A high-speed train that could take you from NYC to Boston in 100 minutes could actually happen

It’s still in the preliminary discussion phase, but it is certainly something worth getting excited about: A new super-high-speed train might be able to take you from New York City to Boston in less than 100 minutes.

RECOMMENDED: 13 subway stations are getting an upgrade this summer

Specifically, the new train could reach 200 miles per hour and transport passengers from Boston’s South Station to New York’s Penn Station in about an hour and forty minutes—less than half the time the trip currently requires. It would also travel the other way around: up Long Island, through a tunnel below the Sound, reaching New Haven, Hartford, Providence and then Boston.

Dubbed North Atlantic Rail, the initiative encompasses additional improvements as well: proposals include an east-west link between Boston, Springfield and Hartford and a slew of other services in the area, connections to MacArthur, Logan, JFK and LaGuardia airports, not to mention the creation of jobs, environmentally-friendly electrifications of currently-in-place railway systems, possible pollution reductions and more.

The budget for the high-speed rail would ideally be secured through President Joe Biden’s recently passed $2.3 trillion infrastructure bill, but none of the plans are near development stages just yet. 

Gothamist reports reinvigorated support from influential transit planners and labor leaders may push it forward.

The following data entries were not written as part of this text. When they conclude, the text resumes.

DFT results

We ran r²SCAN on a Va_Sn^0 center in SnPt4 (space group C2/c) (platinum-rich, 30 atoms/cell) and found that its energy of formation is 1.2 eV.

When a Pd_Ca^0 center in PdRhCa2N (space group P4/mmm) (supercell size: 40 atoms, reference: pure elements) is calculated with r²SCAN, the energy of formation is 2.4 eV.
First-principles data

With r2SCAN + SOC, we obtain for AlGaAg2O4 (P-3m1) an intrinsic thermopower at 900 K with a scattering rate proportional to the density of states of -784 μV/K.
Calculations on CaLaSn2 (Amm2) with PBEsol + SOC yield a root-mean-square Fermi velocity of 0.31 ×10⁶ m/s, a logarithmic average phonon frequency ω_log of 12 meV, an α²F(ω)/ω-weighted RMS phonon energy of 14 meV, an Eliashberg function moment 2∫ω α²F(ω) dω of 69 meV², a phonon energy at which the cumulative electron-phonon coupling λ(ω) reaches half its total of 12 meV and a maximum phonon energy of 22 meV.
With r2SCAN+U, we obtain for VNbBa2O6 (I4/mmm) (remark: without LO-TO splitting) a maximum zone-center phonon frequency (no LO-TO splitting) of 759 1/cm.
Calculations on BaSeS3 (Pnma) (T = 600 K) with r2SCAN+rVV10 yield a lattice contribution to the thermal conductivity along a within one grain of size 100 nm of 0.49 W m⁻¹ K⁻¹, a κL ∥ b (within one 100 nm grain) of 0.67 W m⁻¹ K⁻¹ and a lattice thermal conductivity along the c axis within a single 100 nm grain of 0.62 W m⁻¹ K⁻¹.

DFT results

Compound  Theory  Remark  D_0 [eV]
the gas-phase dissociation SnOBr2 → SnOBr + Br  PBE0-D3(BJ)//ωB97X-D3(BJ)  not checked against measurements  2.30
the gas-phase dissociation B(CH2tBu)Cl2 → BCl2 + CH2tBu  r²SCAN-D4//ωB97X-D3(BJ)  not checked against measurements  4.00
gas-phase dissociation SnMe3(vinyl) → SnMe2(vinyl) + CH3  ωB97M-V//ωB97X-D3(BJ)  not checked against measurements  2.97
gas-phase dissociation Ga(NHMe)3 → Ga(NHMe)2 + NHMe  PBE0-D3(BJ)//ωB97X-D3(BJ)  not checked against measurements  3.33
gas-phase RuI(CO)2 fragmentation yielding RuI(CO) and CO  r²SCAN-D4//ωB97X-D3(BJ)  not checked against measurements; a ground state's spin is unsure  2.54
gas-phase dissociation Ru(PMe3) → Ru + PMe3  PBE0-D3(BJ)//ωB97X-D3(BJ)  not checked against measurements; an atom's spin-orbit lowering may be too small  1.47
gas-phase InF(OH) fragmentation yielding InF and OH  B2GP-PLYP-D3(BJ)//ωB97X-D3(BJ)  not checked against measurements  1.43
gas-phase Zn(SiH3)2 fragmentation yielding Zn(SiH3) and SiH3  CCSD(T)//ωB97X-D3(BJ)  not checked against measurements  2.90
gas-phase dissociation GeH2(vinyl) → GeH(vinyl) + H  ωB97M-V//ωB97X-D3(BJ)  not checked against measurements  2.24
gas-phase SiF2(NH3) fragmentation yielding SiF2 and NH3  PBE0-D3(BJ)//ωB97X-D3(BJ)  not checked against measurements  0.73
gas-phase dissociation RhMe(CO) → Rh(CO) + CH3  ωB97M-V//ωB97X-D3(BJ)  not checked against measurements  2.12
gas-phase Ti(SH)4 fragmentation yielding Ti(SH)3 and SH  CCSD(T)//ωB97X-D3(BJ)  not checked against measurements; some of this molecule's thresholds have a large triples correction  3.24
gas-phase dissociation BMe → B + CH3  ωB97M-V//ωB97X-D3(BJ)  not checked against measurements  4.05
gas-phase bond fission of IrF3Cl yielding IrF2Cl + F  ωB97M-V//ωB97X-D3(BJ)  not checked against measurements  3.37
the gas-phase dissociation CoO(OH) → Co(OH) + O  B2GP-PLYP-D3(BJ)//ωB97X-D3(BJ)  not checked against measurements  4.78
gas-phase bond fission of AlOI yielding AlO + I  ωB97M-V//ωB97X-D3(BJ)  not checked against measurements  2.87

Calculations on KCuMnS2 (space group I-4m2, tetragonal) with r²SCAN yield a ΔH_f of -1.04 eV atom⁻¹.
Calculations on TlInPo (space group P-3m1) with r2SCAN+rVV10 yield an atomic volume of 33.8 Å³/atom.
With HSE06+D3, we obtain for GaSI (space group Pca21, orthorhombic) a calculated bandgap energy of 3.26 eV.
With r²SCAN, we obtain for ScZrTc4 (space group F-43m, cubic) a ΔH_f of -0.32 eV atom⁻¹.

Simulation summary

rhombohedral Ti$_2$WZr$_2$C$_5$ (space group R-3m), B$_\text{C}$ (next to 6 Ti), 1/20 substitution by r²SCAN+SOC → D(E) averaged from about 0.4 eV below to about 0.4 eV above E$_F$ 0.235 states/eV per atom
tetragonal Rh$_5$Ti$_4$Mg (space group P4/mmm), (110) slab, slab thickness = 4.4 Å by optB88-vdW → computed band gap E$_g$ 0.00 eV
tetragonal AlYN$_2$ (space group P-4m2), Ge$_\text{Al}$, 1/8 substitution by PET-OMAD-S (machine-learned potential) → substitution energy E$_{sub}$ 2.10 eV
rhombohedral CdSrAsI (space group R-3m), two-dimensional structure, 1-layer-thick film by optB88-vdW → electron effective mass 0.08 mₑ
monoclinic CdSnBr$_2$I$_2$ (space group C2/m) by LC-ωPBE → computed band gap E$_g$ 7.35 eV
MgSiO$_3$ post-perovskite by r²SCAN+rVV10 → formation energy -2.90 eV/atom; vs observed: MgSiO3 (phase not stated): formation enthalpy -370.2 kcal/mol (298 K)
tetragonal Ru$_3$NbTi$_2$ (space group P4/mmm), (110) slab, slab thickness = 8.7 Å by hybrid DFT (HSE06) → D(E) averaged from about 0.2 eV below to about 0.2 eV above E$_F$ 0.425 states/eV per atom
rhombohedral PdBa$_2$Se (space group R-3m), (11-20) slab, slab thickness = 9.1 Å by mBEEF (remark: doubtful: it includes the strain energy of another functional's geometry) → specific surface energy 0.53 J/m^2
tetragonal ZnPt$_4$Co (space group P4/mmm), (110) slab, slab thickness = 5.8 Å by DFT (r2SCAN) → electron work function 5.28 eV
monoclinic CuAsF$_5$ (space group C2/c) by rVV10 (remark: not the ground state) → net magnetic moment μ 0.14 μB per atom
orthorhombic InPt$_6$Co (space group Pmmm), Ru$_\text{Co}$, 1/4 substitution by PET-OMat-S (machine-learned potential) → substitution energy E$_{sub}$ 0.47 eV
tetragonal Hf$_3$Si (space group I-4), (100) slab, slab thickness = 10.8 Å by DFT (r2SCAN) → specific surface energy 2.08 J/m^2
| crystal | space group | theory | volume from machine-learning force field relaxation without DFT refinement [Å3/atom] | ML-potential formation energy at its own relaxed geometry [eV per atom] | MLIP E_hull (MLIP-relaxed structure) [meV/atom] |
|---|---|---|---|---|---|
| RhH3 | Immm | a learned potential, which relaxed it where DFT didn't | 6.54 | 0.099 | 109 |
| K3Te7 | Cmmm | the learned potential PET-MAD, at its own relaxed structure and not DFT's | 39.65 | -0.656 | 39 |
| KMn2Cd2P3 | R3m | a learned potential, which relaxed it where DFT didn't | 22.65 | -0.329 | 121 |
| Hf3Mo2Ir3 | P63/mcm | a learned potential, which relaxed it where DFT didn't | 17.26 | -0.610 | 130 |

According to Mass Transit Magazine, New England lawmakers just recently “had a call with an urban planner who’s pitching” the project, one of the “many conversations happening now among members of the Northeast Congressional delegation about securing high-speed rail for the […] region.”

Before you get all excited, we should mention that, if accepted, the project would take 20 years to be completed and cost billions of dollars. Maybe we should just be happy we have the subway stations that we do

New Yorkers can dream, though, can’t they?